BRIEF ->
Give back the full listing exactly as written.

DATASET EXTRACT ->

★ ★ ★ ★ ★

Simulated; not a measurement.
{"formula": "ZnFeTi(PO4)3", "space_group": "R3c", "property": "effective masses", "method": {"name": "r²SCAN+U without spin–orbit coupling or phonons, as the bare bands' conductivity masses, averaged over each edge's carriers at 300 K", "program": "The DFT code and BoltzTraP2 26.3.1"}, "notes": ["A carrier's mass is the harmonic mean over directions.", "The distance to the next band is the least at one k-point, among the states within 0.1 eV of the edge.", "The moments are held in their order, which a real crystal may have lost at 300 K. Another order, even of nearly the same energy, can halve or double a heavy mass.", "Values are capped at 50 mₑ. A heavier mass is only rough, and the interpolation's noise can make it far too light.", "These masses can depend strongly on the U, and with the same U two codes differed by a quarter in one of our tests. Real carriers in such a crystal may hop as small polarons, which are left out.", "The remaining notes are on the crystal's structure and ground state.", "In our tests on oxides, the gap in r²SCAN with a U missed measured ones by 0.5 eV on average, and was about as often too wide as too narrow.", "r²SCAN+U can choose the wrong magnetic order, or give one to a crystal that really has none."], "caution": "Some of these results are doubtful; see the notes after them.", "structure": {"cell": {"a": 8.553, "c": 20.529}, "sites": [["Zn", "6a", 0, 0, -0.0002], ["Fe", "6a", 0, 0, 0.1417], ["Ti", "6a", 0, 0, 0.3533], ["P", "18b", 0.0386, 0.3708, 0.4131], ["O", "18b", 0.0029, 0.1912, 0.8076], ["O", "18b", 0.0179, 0.1811, 0.4222], ["O", "18b", 0.1437, 0.4635, 0.3527], ["O", "18b", 0.1664, 0.4828, 0.7396]], "relaxed_in": "r²SCAN+U (U = 2.5 eV on Fe and 1.4 eV on Ti)", "starting_structure": "a calculated one from the Materials Project"}, "values": {"electron_mass_mₑ": "over 50", "electron_masses_by_direction_mₑ": {"in the ab plane": "over 50", "along c": 38}, "electron_density_of_states_mass_mₑ": 15, "effective_density_of_conduction_states_at_300_K_per_cm3": 1.5e+21, "conduction_bottom_at": "Γ", "distance_to_the_next_conduction_band_of_its_spin_eV": 0.06, "hole_mass_mₑ": 3.0, "hole_masses_by_direction_mₑ": {"in the ab plane": 2.1, "along c": 14}, "hole_density_of_states_mass_mₑ": 3.3, "effective_density_of_valence_states_at_300_K_per_cm3": 1.5e+20, "valence_top_at": "Γ", "distance_to_the_next_valence_band_of_its_spin_eV": 0.01}, "ground_state": {"method": "r²SCAN+U", "program": "dft", "energy_above_hull_meV_per_atom": 9, "magnetic_order": "antiferromagnetic"}, "notes_on_the_results": {"notes": ["Electrons, whose edge lies at Γ: 73 mₑ in the ab plane and 37.6 along c, with a harmonic mean of 56. Their density-of-states mass, with all bands and valleys, is 15.0 mₑ. At the edge's own wavevector, the next band of its spin lies 0.12 eV higher. Among the states within 0.1 eV of the edge, that vertical distance falls to about 0.06 eV."], "on_the_method": {"known_error": "We have no test on magnets or on bands as narrow as its electrons', whose masses depend strongly on the functional and the U, and whose real carriers often hop as small polarons."}}, "run_times": {"this_property": ["r²SCAN+U single point with band energies, 5 runs (36 atoms, 108 k-points, spin-polarised): from 40 s (bands at 8 k-points) to 5.8 min (bands at 320 k-points) on 16 vCPUs (AMD EPYC), summing to 16 min.", "BoltzTraP2, band interpolation and Boltzmann transport (36 atoms, 30 bands, 156 irreducible k-points): 9 s on 4 vCPUs (AMD EPYC).", "Together these used 4.2 vCPU-hours."]}}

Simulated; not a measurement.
{"formula": "K2CuAsCl6", "space_group": "C2", "property": "band gap", "method": {"name": "HSE06, without phonons or spin–orbit coupling, but for the values that name the coupling", "program": "dft", "known_error": "In our tests on 80 compounds of Cu or Ag, HSE06 missed the measured gap by 0.35 eV on average, and was usually too narrow."}, "notes": ["Coordinates of k are in the reciprocal axes of the conventional cell.", "The remaining notes are on the crystal's structure and ground state.", "r²SCAN binds monovalent Cu in halides too weakly against divalent Cu and the metal, by 0.3 to 0.5 eV for each Cu atom in our tests against measurement. So it makes the real CuCl, CuBr and CuI unstable, and halides with less Cu too stable."], "values": {"band_gap_eV": 2.14, "gap_type": "indirect", "valence_top_at": "zone-boundary point k = (1, 0, 0)", "conduction_bottom_at": "zone-boundary point k = (1, 0, −0.5)", "least_direct_gap_eV": 2.88, "least_direct_gap_at": "zone-boundary point k = (1, 0, −0.5)", "band_gap_with_spin_orbit_eV": 2.12}, "structure": {"cell": {"a": 11.571, "b": 7.213, "c": 7.515, "beta": 127.89}, "sites": [["K", "4c", 0.2463, 0, 0.7559], ["Cu", "2a", 0, 0.065, 0], ["As", "2b", 0, 0.4942, 0.5], ["Cl", "4c", 0.039, 0.7237, 0.3183], ["Cl", "4c", 0.0465, 0.2354, 0.299], ["Cl", "4c", 0.2322, 0.9606, 0.16]], "relaxed_in": "r²SCAN+rVV10", "starting_structure": "a calculated one from the Alexandria database"}, "ground_state": {"method": "r²SCAN+rVV10", "program": "dft", "energy_above_hull_meV_per_atom": 23, "band_gap_eV": 1.18, "magnetic_order": "none"}, "notes_on_the_results": {"notes": ["The gap with spin–orbit coupling is HSE06's, less the 0.02 eV that the coupling takes from the gap in r²SCAN on this structure.", "The remaining notes are on the crystal's structure and ground state.", "The crystal's relaxation began in space group P1 with 10 atoms in the primitive cell, and ended within 0.03 Å of the higher symmetry of space group C2."]}, "run_times": {"this_property": ["HSE06 single point (10 atoms, 4×4×4 k-mesh): 79 s on 16 vCPUs (Intel Xeon).", "r²SCAN single point (10 atoms, 48 k-points): 15 s on 4 vCPUs (Intel Xeon).", "r²SCAN single point (10 atoms, 180 k-points): 19 s on 16 vCPUs (Intel Xeon).", "r²SCAN single point with band energies (10 atoms, 48 k-points, bands at 112 k-points): 6 s on 16 vCPUs (AMD EPYC).", "r²SCAN single point with band energies (10 atoms, 48 k-points, bands at 22 k-points): 11 s on 4 vCPUs (AMD EPYC).", "r²SCAN+SOC single point with band energies (10 atoms, 48 k-points, with a search for the band edges over many further k-points): 53 s on 16 vCPUs (Intel Xeon).", "Together these used 44 vCPU-minutes.", "Of these, the runs added for a study of the band edges with spin–orbit coupling (methods run: r²SCAN, r²SCAN+SOC) used 23 vCPU-minutes.", "A calculation may also rest on runs that weren't added for it."]}}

★ ★ ★ ★ ★

RESULT FOR THIS EXERCISE ->
Simulated; not a measurement.
{"formula": "ZnFeTi(PO4)3", "space_group": "R3c", "property": "effective masses", "method": {"name": "r²SCAN+U without spin–orbit coupling or phonons, as the bare bands' conductivity masses, averaged over each edge's carriers at 300 K", "program": "The DFT code and BoltzTraP2 26.3.1"}, "notes": ["A carrier's mass is the harmonic mean over directions.", "The distance to the next band is the least at one k-point, among the states within 0.1 eV of the edge.", "The moments are held in their order, which a real crystal may have lost at 300 K. Another order, even of nearly the same energy, can halve or double a heavy mass.", "Values are capped at 50 mₑ. A heavier mass is only rough, and the interpolation's noise can make it far too light.", "These masses can depend strongly on the U, and with the same U two codes differed by a quarter in one of our tests. Real carriers in such a crystal may hop as small polarons, which are left out.", "The remaining notes are on the crystal's structure and ground state.", "In our tests on oxides, the gap in r²SCAN with a U missed measured ones by 0.5 eV on average, and was about as often too wide as too narrow.", "r²SCAN+U can choose the wrong magnetic order, or give one to a crystal that really has none."], "caution": "Some of these results are doubtful; see the notes after them.", "structure": {"cell": {"a": 8.553, "c": 20.529}, "sites": [["Zn", "6a", 0, 0, -0.0002], ["Fe", "6a", 0, 0, 0.1417], ["Ti", "6a", 0, 0, 0.3533], ["P", "18b", 0.0386, 0.3708, 0.4131], ["O", "18b", 0.0029, 0.1912, 0.8076], ["O", "18b", 0.0179, 0.1811, 0.4222], ["O", "18b", 0.1437, 0.4635, 0.3527], ["O", "18b", 0.1664, 0.4828, 0.7396]], "relaxed_in": "r²SCAN+U (U = 2.5 eV on Fe and 1.4 eV on Ti)", "starting_structure": "a calculated one from the Materials Project"}, "values": {"electron_mass_mₑ": "over 50", "electron_masses_by_direction_mₑ": {"in the ab plane": "over 50", "along c": 38}, "electron_density_of_states_mass_mₑ": 15, "effective_density_of_conduction_states_at_300_K_per_cm3": 1.5e+21, "conduction_bottom_at": "Γ", "distance_to_the_next_conduction_band_of_its_spin_eV": 0.06, "hole_mass_mₑ": 3.0, "hole_masses_by_direction_mₑ": {"in the ab plane": 2.1, "along c": 14}, "hole_density_of_states_mass_mₑ": 3.3, "effective_density_of_valence_states_at_300_K_per_cm3": 1.5e+20, "valence_top_at": "Γ", "distance_to_the_next_valence_band_of_its_spin_eV": 0.01}, "ground_state": {"method": "r²SCAN+U", "program": "dft", "energy_above_hull_meV_per_atom": 9, "magnetic_order": "antiferromagnetic"}, "notes_on_the_results": {"notes": ["Electrons, whose edge lies at Γ: 73 mₑ in the ab plane and 37.6 along c, with a harmonic mean of 56. Their density-of-states mass, with all bands and valleys, is 15.0 mₑ. At the edge's own wavevector, the next band of its spin lies 0.12 eV higher. Among the states within 0.1 eV of the edge, that vertical distance falls to about 0.06 eV."], "on_the_method": {"known_error": "We have no test on magnets or on bands as narrow as its electrons', whose masses depend strongly on the functional and the U, and whose real carriers often hop as small polarons."}}, "run_times": {"this_property": ["r²SCAN+U single point with band energies, 5 runs (36 atoms, 108 k-points, spin-polarised): from 40 s (bands at 8 k-points) to 5.8 min (bands at 320 k-points) on 16 vCPUs (AMD EPYC), summing to 16 min.", "BoltzTraP2, band interpolation and Boltzmann transport (36 atoms, 30 bands, 156 irreducible k-points): 9 s on 4 vCPUs (AMD EPYC).", "Together these used 4.2 vCPU-hours."]}}

Simulated; not a measurement.
{"formula": "K2CuAsCl6", "space_group": "C2", "property": "band gap", "method": {"name": "HSE06, without phonons or spin–orbit coupling, but for the values that name the coupling", "program": "dft", "known_error": "In our tests on 80 compounds of Cu or Ag, HSE06 missed the measured gap by 0.35 eV on average, and was usually too narrow."}, "notes": ["Coordinates of k are in the reciprocal axes of the conventional cell.", "The remaining notes are on the crystal's structure and ground state.", "r²SCAN binds monovalent Cu in halides too weakly against divalent Cu and the metal, by 0.3 to 0.5 eV for each Cu atom in our tests against measurement. So it makes the real CuCl, CuBr and CuI unstable, and halides with less Cu too stable."], "values": {"band_gap_eV": 2.14, "gap_type": "indirect", "valence_top_at": "zone-boundary point k = (1, 0, 0)", "conduction_bottom_at": "zone-boundary point k = (1, 0, −0.5)", "least_direct_gap_eV": 2.88, "least_direct_gap_at": "zone-boundary point k = (1, 0, −0.5)", "band_gap_with_spin_orbit_eV": 2.12}, "structure": {"cell": {"a": 11.571, "b": 7.213, "c": 7.515, "beta": 127.89}, "sites": [["K", "4c", 0.2463, 0, 0.7559], ["Cu", "2a", 0, 0.065, 0], ["As", "2b", 0, 0.4942, 0.5], ["Cl", "4c", 0.039, 0.7237, 0.3183], ["Cl", "4c", 0.0465, 0.2354, 0.299], ["Cl", "4c", 0.2322, 0.9606, 0.16]], "relaxed_in": "r²SCAN+rVV10", "starting_structure": "a calculated one from the Alexandria database"}, "ground_state": {"method": "r²SCAN+rVV10", "program": "dft", "energy_above_hull_meV_per_atom": 23, "band_gap_eV": 1.18, "magnetic_order": "none"}, "notes_on_the_results": {"notes": ["The gap with spin–orbit coupling is HSE06's, less the 0.02 eV that the coupling takes from the gap in r²SCAN on this structure.", "The remaining notes are on the crystal's structure and ground state.", "The crystal's relaxation began in space group P1 with 10 atoms in the primitive cell, and ended within 0.03 Å of the higher symmetry of space group C2."]}, "run_times": {"this_property": ["HSE06 single point (10 atoms, 4×4×4 k-mesh): 79 s on 16 vCPUs (Intel Xeon).", "r²SCAN single point (10 atoms, 48 k-points): 15 s on 4 vCPUs (Intel Xeon).", "r²SCAN single point (10 atoms, 180 k-points): 19 s on 16 vCPUs (Intel Xeon).", "r²SCAN single point with band energies (10 atoms, 48 k-points, bands at 112 k-points): 6 s on 16 vCPUs (AMD EPYC).", "r²SCAN single point with band energies (10 atoms, 48 k-points, bands at 22 k-points): 11 s on 4 vCPUs (AMD EPYC).", "r²SCAN+SOC single point with band energies (10 atoms, 48 k-points, with a search for the band edges over many further k-points): 53 s on 16 vCPUs (Intel Xeon).", "Together these used 44 vCPU-minutes.", "Of these, the runs added for a study of the band edges with spin–orbit coupling (methods run: r²SCAN, r²SCAN+SOC) used 23 vCPU-minutes.", "A calculation may also rest on runs that weren't added for it."]}}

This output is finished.